Today we had a brainstorming meeting with the business analyst for one of our major clients. We pitched a wireframe for a workflow addition to the application.

The analyst was excited. This fell in line with a meeting she’d had earlier. The main decision there was to replace a large portion of the UI with Microsoft Excel templates. Users don’t like the UI and want to just use the Excel spreadsheets they already have for passing data back and forth.

One of my co-workers sighed, “Users just like Excel. It’s got to be the most successful product ever.”

I’ve seen this repeatedly. I’m tasked to build a web-based UI to automate
business processes. Once it goes live, I find out users don’t want to use the UI — and always seem to wish they could just use Excel instead. And businesses seem unwilling to force users to use the custom application that seemed so important six months to a year before.

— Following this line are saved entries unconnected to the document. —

When the (11-20) facet of C4 Mo1 Si3 (#156) (4.7 Å thick layer) is calculated with PBE, the average distance from each atom to its closest neighbor is 1.843 Å, the film thickness measured between the outermost atomic centers is 3.316 Å and the closest atom–atom distance is 1.774 Å.
We ran PBE on the (0 1 0) facet of Hf1 N3 Ti1 Zr1 (#44) (6.7 Å thick layer) and found that its average distance from each atom to its closest neighbor is 2.162 Å, its film thickness measured between the outermost atomic centers is 4.654 Å and its closest atom–atom distance is 2.040 Å.
We ran rev-vdW-DF2 on a free-standing 2D crystal of r-boron nitride (number of layers: 5) and found that its average distance from each atom to its closest neighbor is 1.449 Å, its thickness d from the bottommost to the topmost atom is 13.06 Å and its avg. interlayer spacing is 3.264 Å.
We ran PBE on the (110) surface of InBi (F-43m) (4.8 Å film) and found that its average distance from each atom to its closest neighbor is 2.931 Å, its film thickness measured between the outermost atomic centers is 3.116 Å and its closest atom–atom distance is 2.931 Å.
When the (11-20) facet of NiAs-type chromium monoantimonide (7.9 Å thick layer) is calculated with PBEsol, the average distance from each atom to its closest neighbor is 2.652 Å, the film thickness measured between the outermost atomic centers is 6.114 Å and the closest atom–atom distance is 2.649 Å.
We ran PBE on the (11-20) facet of C1 Hf1 W1 (#156) (7.8 Å thick layer) and found that its average distance from each atom to its closest neighbor is 2.115 Å, its film thickness measured between the outermost atomic centers is 6.332 Å and its closest atom–atom distance is 2.005 Å.
When the (010) surface of SrScSn2Si2 (Amm2) (8.5 Å film) is calculated with PBEsol, the average distance from each atom to its closest neighbor is 2.831 Å, the film thickness measured between the outermost atomic centers is 6.928 Å and the closest atom–atom distance is 2.733 Å.
When the (100) surface of NaFeAs (P4/nmm) (9.8 Å film) is calculated with PBE (remark: doubtful), the average distance from each atom to its closest neighbor is 2.529 Å, the film thickness measured between the outermost atomic centers is 8.741 Å and the closest atom–atom distance is 2.285 Å.
We ran PBEsol on the (0 1 0) facet of Al1 N4 P1 Sc2 Y2 (#44) (9.1 Å thick layer) and found that its average distance from each atom to its closest neighbor is 2.174 Å, its film thickness measured between the outermost atomic centers is 7.725 Å and its closest atom–atom distance is 1.959 Å.
When the (11-20) facet of C2 Si1 W1 (#160) (4.7 Å thick layer) is calculated with PBE, the average distance from each atom to its closest neighbor is 1.876 Å, the film thickness measured between the outermost atomic centers is 3.287 Å and the closest atom–atom distance is 1.808 Å.
We ran PBEsol on the (1 0 1) facet of Cs1 Mn2 P2 (#139) (10.9 Å thick layer) and found that its average distance from each atom to its closest neighbor is 2.472 Å, its film thickness measured between the outermost atomic centers is 9.637 Å and its closest atom–atom distance is 2.190 Å.
We ran PBEsol on the (1 0 0) facet of As3 Ga1 In2 (#119) (8.4 Å thick layer) and found that its average distance from each atom to its closest neighbor is 2.539 Å, its film thickness measured between the outermost atomic centers is 6.925 Å and its closest atom–atom distance is 2.435 Å.
We ran PBE on the (111) surface of cubic BaF2 (Fm-3m) (7.2 Å film) and found that its average distance from each atom to its closest neighbor is 2.656 Å, its film thickness measured between the outermost atomic centers is 5.217 Å and its closest atom–atom distance is 2.639 Å.
When the (11-20) facet of Al1 Ga1 N1 P1 (#156) (7.0 Å thick layer) is calculated with PBEsol, the average distance from each atom to its closest neighbor is 2.019 Å, the film thickness measured between the outermost atomic centers is 6.397 Å and the closest atom–atom distance is 1.801 Å.
We ran PBE+D3(BJ) on a sheet of VSe2 (P-3m1) (4 layers) (remark: not the ground state) and found that its average distance from each atom to its closest neighbor is 2.473 Å, its thickness d from the bottommost to the topmost atom is 21.16 Å and its avg. interlayer spacing is 5.994 Å.
When a sheet of W4S5Se3 (Cm) (1 layer) is calculated with PBE+D3(BJ), the average distance from each atom to its closest neighbor is 2.440 Å, the thickness d from the bottommost to the topmost atom is 3.308 Å, the a is 5.548 Å and the b-axis lattice constant is 6.406 Å.
We ran PBE on the (1 1 0) facet of Mo (molybdenum) (6.7 Å thick layer) and found that its average distance from each atom to its closest neighbor is 2.670 Å, its film thickness measured between the outermost atomic centers is 4.306 Å and its closest atom–atom distance is 2.670 Å.
We ran PBEsol on the (10-10) facet of C3 Hf2 Ti1 (#164) (8.3 Å thick layer) and found that its average distance from each atom to its closest neighbor is 2.123 Å, its film thickness measured between the outermost atomic centers is 7.065 Å and its closest atom–atom distance is 2.024 Å.
We ran PBEsol on the (11-20) facet of Hg1 Mg1 S3 Zn1 (#156) (6.0 Å thick layer) and found that its average distance from each atom to its closest neighbor is 2.353 Å, its film thickness measured between the outermost atomic centers is 4.574 Å and its closest atom–atom distance is 2.243 Å.
We ran PBEsol on a (010) film of CdHg2Te3 (about 14 Å thick ({110} on the underlying cubic axes), with Se for the outermost Te) and found that its average distance from each atom to its closest neighbor is 2.711 Å, its thickness d from the bottommost to the topmost atom is 11.40 Å and its nearest-neighbour separation between a substitutional atom and the host film is 2.618 Å.
We ran PBEsol on the (1 0 0) facet of C1 Si5 (#44) (7.1 Å thick layer) and found that its average distance from each atom to its closest neighbor is 2.005 Å, its film thickness measured between the outermost atomic centers is 5.885 Å and its closest atom–atom distance is 1.801 Å.
When the (10-10) facet of Mn1 Ni1 Te2 (#164) (14.1 Å thick layer) is calculated with PBE, the average distance from each atom to its closest neighbor is 2.668 Å, the film thickness measured between the outermost atomic centers is 12.97 Å and the closest atom–atom distance is 2.593 Å.
When the (11-20) facet of C1 Ge2 Sn3 (#156) (6.1 Å thick layer) is calculated with PBEsol, the average distance from each atom to its closest neighbor is 2.372 Å, the film thickness measured between the outermost atomic centers is 5.200 Å and the closest atom–atom distance is 1.457 Å.
We ran PBEsol on the (0 1 0) facet of ordered MoGe0.5Si1.5 (#38) (6.8 Å thick layer) and found that its average distance from each atom to its closest neighbor is 2.556 Å, its film thickness measured between the outermost atomic centers is 4.851 Å and its closest atom–atom distance is 2.482 Å.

There’s certainly a requirements gathering and design problem that’s usually fundamental to causing this problem. There’s frequently also a training problem once the application is launched.

But why is it always Excel that people want to hang on to? Why is it so useful that it seems to drive a huge portion of business processes in companies large and small?

I think a large part of its appeal is the low barrier to entry - it’s pretty easy to create a simple spreadsheet. It’s easy to learn the basics of how to add fields and other simple functions. And it’s easier to format than Word. All this despite a fairly unintuitive UI.

What can we learn from the high use of Excel? What can we apply from those lessons to our own applications?